### Passage provided

In general, an SEA should adopt proper notice procedures for such situations.
For example, an SEA could provide notice indicating that the complaint will
be dismissed for not meeting the content requirements or that the complaint
will not be resolved and the time limit not commence until the missing content
is provided. The SEA could also include this information in its written
procedures for resolving State complaints pursuant to 34 CFR §300.151(a).
To ensure that a State's complaint resolution procedures are not inconsistent
with Part B, in general, an SEA may not adopt procedures that limit or
diminish the parent's or other complainant's ability to present a State
complaint and obtain timely resolution of the issues presented.
Question B-16: May an SEA dismiss a complaint alleging systemic noncompliance because
the complainant did not include a proposed resolution of the problem? Show/Hide answer
Answer: No. Under 34 CFR §300.153(b)(4)(v), the requirement for the complaint to
include a proposed resolution of the problem to the extent known and
available to the party at the time the complaint is filed applies only to
complaints alleging violations with respect to a specific child.
Question B-17: What is an SEA's responsibility to resolve a complaint if the complainant
does not provide a copy of the complaint to the LEA or public agency serving
the child at the same time the complaint is filed with the SEA? Show/Hide answer
Answer: Under 34 CFR §300.153(d), the complainant must provide a copy of the
complaint to the LEA or public agency serving the child at the same time the
complaint is filed with the SEA. The regulations do not specifically address a
situation where the complainant only provides the complaint to the SEA and
does not forward it to the LEA or public agency serving the child. An SEA
should include the actions that will be taken under these circumstances in its
complaint procedures established under 34 CFR §300.151(a) and provide
proper notice of its procedures. An SEA's complaint procedures should
address how the complainant's failure to provide the required copy to the LEA
or public agency serving the child will affect the initiation of the complaint
resolution and/or the time limit for completing the complaint resolution.
For example, an SEA could adopt procedures that include advising the
complainant in writing that the complaint resolution will not proceed and the
60-day time limit will not begin until the complainant provides the LEA or
public agency serving the child with a copy of the complaint as required by
the regulations. 71 FR 46606 (August 14, 2006). As an additional protection
for parents, consistent with 34 CFR §300.199, we encourage States to adopt
procedures that ensure that the SEA provides a copy of the complaint to the
LEA or public agency serving the child if the complainant does not do so.
To ensure that a State's complaint resolution procedures are not inconsistent
with Part B, in general, an SEA may not adopt procedures that limit or
diminish the parent's or other complainant's ability to present a State
complaint and obtain timely resolution of the issues presented.

######

**What is being asked**
According to the passage on State complaint procedures, to which complaints does the requirement to include a proposed resolution of the problem apply?

### Dataset excerpt

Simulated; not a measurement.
{"formula": "K2TlWBr8", "space_group": "P-1", "property": "magnetic ground state among collinear orders", "method": {"name": "r²SCAN+U+rVV10 (U = 3 eV on W)", "program": "dft", "known_error": "On oxides and halides with a U in our tests, it told rightly whether a magnet has a net moment or is an antiferromagnet in 158 of 184, missed measured ordered moments by 0.3 μB on average, and gave an order to 10 of 11 that really have none. Its competing phases and elements may have used any of our builds. Put on one zero, their energies agreed within 0.13 meV per atom in nine of ten, but about one magnetic run in fifty ended in another state."}, "notes": ["The moments are spins alone, and a site's is that within a sphere whose radius is about 0.4 of its atom's shortest bond. That holds only a third to three quarters of a 4d or 5d ion's spin.", "A label such as Br1 counts that element's sites, in the structure's order.", "The values with spin–orbit coupling rest on a further run, with no atom moved and the spins started along c. All the others leave it out.", "The magnetic orders were compared without spin–orbit coupling, which is strong on W, and can change which is lowest."], "caution": "Some of these results are doubtful; see the notes after them.", "structure": {"cell": {"a": 6.363, "b": 7.81, "c": 8.844, "alpha": 91.82, "beta": 111.56, "gamma": 104.33}, "sites": [["K", "2i", 0.1434, 0.5432, 0.7806], ["Tl", "1a", 0, 0, 0], ["W", "1b", 0, 0, 0.5], ["Br", "2i", 0.2164, 0.877, 0.3521], ["Br", "2i", 0.2703, 0.3652, 0.1097], ["Br", "2i", 0.2969, 0.9718, 0.7854], ["Br", "2i", 0.2537, 0.3122, 0.5201]], "relaxed_in": "r²SCAN+U+rVV10 (U = 3 eV on W)", "starting_structure": "a calculated one from the Alexandria database"}, "values": {"magnetic_order": "ferromagnetic", "kind_of_order_is_decided_in_this_method": true, "net_moment_μB_per_formula_unit": 1.0, "magnetisation_T": 0.03, "site_moments_μB": {"Tl": -0.19, "W": 1.34, "Br1": -0.05, "Br2": -0.17, "Br3": -0.04}, "with_spin_orbit": {"sizes_of_spin_moments_μB": {"Tl": 0.19, "W": 1.31, "Br": {"from": 0.01, "to": 0.17}}, "net_spin_moment_μB_per_formula_unit": 0.97}, "without_it_on_the_same_k_points": {"sizes_of_spin_moments_μB": {"Tl": 0.19, "W": 1.34, "Br": {"from": 0.01, "to": 0.17}}, "net_spin_moment_μB_per_formula_unit": 1.0}, "list_of_orders": [{"order": "parallel spins", "energy_meV_per_magnetic_atom": 0}, {"order": "spins opposed in all of the W–W pairs at 6.36 Å, all at 7.81 Å and all at 8.79 Å", "energy_meV_per_magnetic_atom": 2.0}, {"order": "spins opposed in none of the W–W pairs at 6.36 Å, all at 7.81 Å and none at 8.79 Å", "energy_meV_per_magnetic_atom": 6.2}, {"order": "spins opposed in all of the W–W pairs at 6.36 Å, none at 7.81 Å and all at 8.79 Å", "energy_meV_per_magnetic_atom": 8.2}]}, "ground_state": {"method": "r²SCAN+U+rVV10", "program": "dft", "energy_above_hull_meV_per_atom": 78}, "notes_on_the_results": {"notes": ["By their coarse meshes of k-points, the list's energies can be several meV off.", "The crystal's relaxation moved far from the starting structure.", "This is the lowest state found from 14 collinear starts. The list's distances and energies, per W, are from rougher runs with fewer k-points, on the structure relaxed from parallel spins. With the full k-points, and relaxed only where that promised a gain, the best other state lies 2.0 meV per W higher. The list leaves out further states, from +81 up.", "The electrons with a U may settle in several states, and this is the lowest that a search found in this cell.", "The gap in r²SCAN+U+rVV10 may be too narrow, but a U on Mo or W can also open a gap in a crystal that is really a metal."]}}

######

**Solution below**
Only to complaints alleging violations with respect to a specific child.